Third, does Yglesias think he’s the first person to notice that yields are at historic lows? Investors are still buying short- and medium duration Treasuries at low interest rates because they’re a safe haven. They’re not enthusiastic about long-dated Treasuries with pitiful returns. In fact, it’s the Federal Reserve buying those long-dated Treasuries as part of Operation Twist to mop up the excess in long-dated Treasuries and drive down interest rates.

Finally, there’s a huge, huge difference that Yglesias overlooks. If investors aren’t getting their original principal back, they will have to charge much, much higher interest rates.

Here’s why. Imagine I borrow $1,000 from you. If I promise to pay back the money in a year you might charge me 5% interest. Within one year you’ll get the original $1,000 principal back plus the $50 in interest. Now imagine I say I’ll never pay back the principal, but will just pay interest perpetually. Under the first plan you’ll get $1,050 from me in 1 year. Under the second plan with interest only it will be 21 years before I repay the same $1,050.
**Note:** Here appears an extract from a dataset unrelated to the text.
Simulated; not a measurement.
{"formula": "KAsOF4", "space_group": "P2_1/c", "property": "surface energy and band edges", "of": {"face": "(1 1 -1)", "termination": "F (out of 3 F), with 2 F (out of 3 F) at 0.56 Å and O at 1.03 Å beneath it as cut"}, "method": {"name": "r²SCAN on a slab, with HSE06 for the band edges that are marked so", "program": "dft", "known_error": "In our tests on ten faces, ionisation energies were on average 0.4 eV off in HSE06 and 0.8 in r²SCAN, and up to 1.1 and 1.7 too low (MgO), and seven faces' affinities 0.3 and 0.4 eV off on average, and up to 0.9 and 1.2; the surface energy is untested."}, "notes": ["The band edges are the crystal's own, and leave out the face's states in the gap.", "The cut isn't flat, but goes round some atoms.", "The cut breaks 13.5 K–F (2.71 to 3.39 Å) and 1.9 K–O (2.83 Å) bonds per nm², besides 1.9 K–F (3.45 Å) contacts, for the two new faces together.", "The slab is bare and stoichiometric. A learned potential (PET-OMat) chose its cut and starting positions, from which r²SCAN relaxed it, with its middle held. A reconstruction may have been missed.", "The remaining notes are on the crystal's structure and ground state.", "The gap of a halide in r²SCAN is typically 25 to 35% too narrow, by our tests."], "values": {"surface_energy_J_per_m2": 0.15, "ionisation_energy_eV": 8.67, "electron_affinity_eV": 3.67, "ionisation_energy_hse06_eV": 9.7, "electron_affinity_hse06_eV": 3.31, "gap_at_face_eV": 4.86, "filled_surface_states_above_valence_top_eV": 0.14, "tensile_surface_stress_averaged_over_directions_N_per_m": 0.2, "outer_atoms_move_out_from_slab_middle_A": {"F": -0.05}}, "structure": {"cell": {"a": 5.148, "b": 5.732, "c": 14.287, "beta": 109.79}, "sites": [["K", "4e", 0.1566, 0.1315, 0.1504], ["As", "4e", 0.4808, 0.1207, 0.418], ["O", "4e", 0.3111, 0.1112, 0.5088], ["F", "4e", 0.2455, 0.5789, 0.8367], ["F", "4e", 0.2845, 0.6585, 0.52], ["F", "4e", 0.2681, 0.157, 0.8481], ["F", "4e", 0.3426, 0.6116, 0.1684]], "relaxed_in": "r²SCAN", "starting_structure": "a measured one from the Crystallography Open Database", "slab": {"atoms": 140, "thickness_A": 19.1, "surface_cell": {"a": 7.7, "b": 13.45, "gamma": 90.9}}}, "ground_state": {"method": "r²SCAN", "program": "dft", "energy_above_hull_meV_per_atom": 0, "magnetic_order": "none"}, "run_times": {"this_property": ["The learned potential PET-OMat, first guess at the structure, which DFT may not use (28 atoms): 9 s on 4 vCPUs (AMD EPYC).", "The learned potential PET-OMat, screening and relaxations of candidate slabs, 4 runs: from 2.8 min (at most 128 atoms, 1 face) to 9.7 min (at most 128 atoms, 13 faces) on 16 vCPUs, summing to 21 min.", "r²SCAN relaxation in a fixed cell, 6 runs (cell with vacuum): from 14 s (28 atoms, 12 k-points, 4 steps) to 3.3 min (140 atoms, 6 k-points, 5 steps) on 16 vCPUs (Intel Xeon), summing to 7.5 min.", "r²SCAN single point, 5 runs (28 atoms): from 18 s (9 k-points, cell with vacuum) to 38 s (16 k-points, cell with vacuum) on 4 vCPUs (Intel Xeon), summing to 2.2 min.", "r²SCAN single point, 7 runs (cell with vacuum): from 18 s (84 atoms, 2 k-points) to 95 s (140 atoms, 6 k-points) on 16 vCPUs (Intel Xeon), summing to 6.0 min.", "r²SCAN single point with band energies, 3 runs (cell with vacuum): from 48 s (56 atoms, 16 k-points, bands at 28 k-points) to 2.8 min (140 atoms, 6 k-points, bands at 17 k-points) on 16 vCPUs (Intel Xeon), summing to 6.0 min.", "r²SCAN single point with band energies (28 atoms, 18 k-points, bands at 1 k-point): 15 s on 4 vCPUs (Intel Xeon).", "HSE06 single point with band energies (28 atoms, 18 k-points, bands at 2 k-points): 23 s on 16 vCPUs (Intel Xeon).", "HSE06 single point, 3 runs (cell with vacuum): from 46 s (28 atoms, 9 k-points) to 3.2 min (84 atoms, 3 k-points) on 16 vCPUs (Intel Xeon), summing to 5.3 min.", "Together these used 12 vCPU-hours.", "These runs were for 3 cuts of its faces together."]}}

It’s pretty darned obvious that under the second plan you’ll have to charge a lot more vig. Besides the time value of money, you have to factor in the erosion of the real value of payments due to inflation over 21 years. Too, the longer I keep your money the greater the risk I’ll duck out on the payments. The fact that banks don’t offer interest-only loans for the life of the loan (as opposed to a brief introductory period) is a clue that interest-only loans are a bad idea for investors.

A consul-like debt instrument would also incentivize the government to foster inflation, which would make the government’s debt payments easier while diminishing the investor’s real returns.